Start a New Tradition
Thanksgiving was especially difficult for me after my parents passed away. So I made it a tradition to go to a Cowboys football game to take my mind off of things. For the last several years I’ve worked a job that is extremely busy on Thanksgiving so that has helped as well.
Volunteer
If you feel isolated and alone during this time of the year try volunteering. Not only will this give you an opportunity to meet new people you will also be helping someone in need. I’ve volunteered at the local food pantry and at church handing out turkeys and Thanksgiving dinner to those who needed it.
Cry it Out
It’s OK to feel sad. Cry it out. You will feel cleansed and much better. Crying can bring about a sense of relief and releases stress hormones.
Get Some Sleep
Give your body some well needed rest by taking a nap and try to get 7-8 hours of sleep each night. You will might be surprised to see how much better you will feel when you are clear headed and well rested.
Get Help
If you are sad for prolonged periods of time you might need professional help. This is nothing to be ashamed of. Your mental health needs to be treated as seriously as your physical health.

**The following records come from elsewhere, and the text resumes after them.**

Relaxed structures: Fe2PO5

A uniaxial stress strained Fe2PO5 along [110]. Positive strain is tensile. The atoms and the rest of the lattice relaxed, so that the only stress is the imposed one.

Fe2PO5 (I41/amd), -1% uniaxial strain along [110], spin-polarized, relaxed in r2SCAN (VASP):
{"group": "C2/c", "cell": {"a": 7.477, "b": 12.532, "c": 5.323, "beta": 134.6}, "sites": [["Fe", "4a", 0, 0, 0], ["Fe", "4c", 0.25, 0.25, 0], ["O", "4e", 0, 0.1248, 0.75], ["O", "8f", 0.0001, 0.3074, 0.0113], ["O", "8f", 0.2388, 0.4425, 0.4886], ["P", "4e", 0, 0.3749, 0.25]]}

Fe2PO5 (I41/amd), -1% uniaxial strain along [110], spin-polarized, relaxed in PBEsol (Quantum ESPRESSO):
{"group": "C2/c", "cell": {"a": 7.476, "b": 12.507, "c": 5.323, "beta": 134.6}, "sites": [["Fe", "4b", 0, 0.5, 0], ["Fe", "4c", 0.25, 0.25, 0], ["O", "4e", 0, 0.375, 0.75], ["O", "8f", 0.0001, 0.193, 0.0091], ["O", "8f", 0.241, 0.057, 0.4909], ["P", "4e", 0, 0.125, 0.25]]}

Fe2PO5 (I41/amd), -0.5% uniaxial strain along [110], spin-polarized, relaxed in r2SCAN (VASP):
{"group": "Fddd", "origin": 2, "cell": {"a": 7.514, "b": 7.566, "c": 12.513}, "sites": [["Fe", "16c", 0, 0, 0], ["O", "8a", 0.125, 0.125, 0.125], ["O", "32h", 0.0056, 0.0057, 0.6926], ["P", "8b", 0.125, 0.125, 0.625]]}

Fe2PO5 (I41/amd), -0.5% uniaxial strain along [110], spin-polarized, relaxed in PBEsol (Quantum ESPRESSO):
{"group": "Fddd", "origin": 2, "cell": {"a": 7.513, "b": 7.566, "c": 12.487}, "sites": [["Fe", "16c", 0, 0, 0], ["O", "8a", 0.125, 0.125, 0.125], ["O", "32h", 0.0045, 0.0046, 0.693], ["P", "8b", 0.125, 0.125, 0.625]]}

Fe2PO5 (I41/amd), +0.5% uniaxial strain along [110], spin-polarized, relaxed in r2SCAN (VASP):
{"group": "Fddd", "origin": 2, "cell": {"a": 7.538, "b": 7.59, "c": 12.47}, "sites": [["Fe", "16c", 0, 0, 0], ["O", "8a", 0.125, 0.125, 0.125], ["O", "32h", 0.0057, 0.0058, 0.6926], ["P", "8b", 0.125, 0.125, 0.625]]}

Fe2PO5 (I41/amd), +0.5% uniaxial strain along [110], spin-polarized, relaxed in PBEsol (Quantum ESPRESSO):
{"group": "Fddd", "origin": 2, "cell": {"a": 7.536, "b": 7.589, "c": 12.44}, "sites": [["Fe", "16d", 0, 0, 0.5], ["O", "8b", 0.125, 0.125, 0.625], ["O", "32h", 0.0046, 0.0047, 0.1931], ["P", "8a", 0.125, 0.125, 0.125]]}

Fe2PO5 (I41/amd), +1% uniaxial strain along [110], spin-polarized, relaxed in r2SCAN (VASP):
{"group": "Fddd", "origin": 2, "cell": {"a": 7.525, "b": 7.628, "c": 12.448}, "sites": [["Fe", "16d", 0, 0, 0.5], ["O", "8b", 0.125, 0.125, 0.625], ["O", "32h", 0.0057, 0.0059, 0.1927], ["P", "8a", 0.125, 0.125, 0.125]]}

Fe2PO5 (I41/amd), +1% uniaxial strain along [110], spin-polarized, relaxed in PBEsol (Quantum ESPRESSO):
{"group": "Fddd", "origin": 2, "cell": {"a": 7.523, "b": 7.627, "c": 12.421}, "sites": [["Fe", "16d", 0, 0, 0.5], ["O", "8b", 0.125, 0.125, 0.625], ["O", "32h", 0.0046, 0.0048, 0.1931], ["P", "8a", 0.125, 0.125, 0.125]]}

Fe2PO5 (I41/amd), +1% uniaxial strain along [110], other dimensions held, spin-polarized, relaxed in r2SCAN (VASP):
{"group": "Fddd", "origin": 2, "cell": {"a": 7.552, "b": 7.628, "c": 12.491}, "sites": [["Fe", "16d", 0, 0, 0.5], ["O", "8b", 0.125, 0.125, 0.625], ["O", "32h", 0.0058, 0.006, 0.1925], ["P", "8a", 0.125, 0.125, 0.125]]}

Fe2PO5 (I41/amd), +1% uniaxial strain along [110], other dimensions held, spin-polarized, relaxed in PBEsol (Quantum ESPRESSO):
{"group": "Fddd", "origin": 2, "cell": {"a": 7.551, "b": 7.627, "c": 12.463}, "sites": [["Fe", "16c", 0, 0, 0], ["O", "8a", 0.125, 0.125, 0.125], ["O", "32h", 0.0046, 0.0048, 0.6929], ["P", "8b", 0.125, 0.125, 0.625]]}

If you are feeling suicidal you should immediately do one of these:
- Call 911
- Go to the emergency room
- Call the National Suicide Prevention Lifeline at 1-800-273-TALK (1-800-273-8255).
Hopefully these tips will help you get past the holiday blues. Remember to live in the present and that this too shall pass. Before you know it the holidays will be in the rear view mirror so try to enjoy what you can, go easy on yourself. Good luck!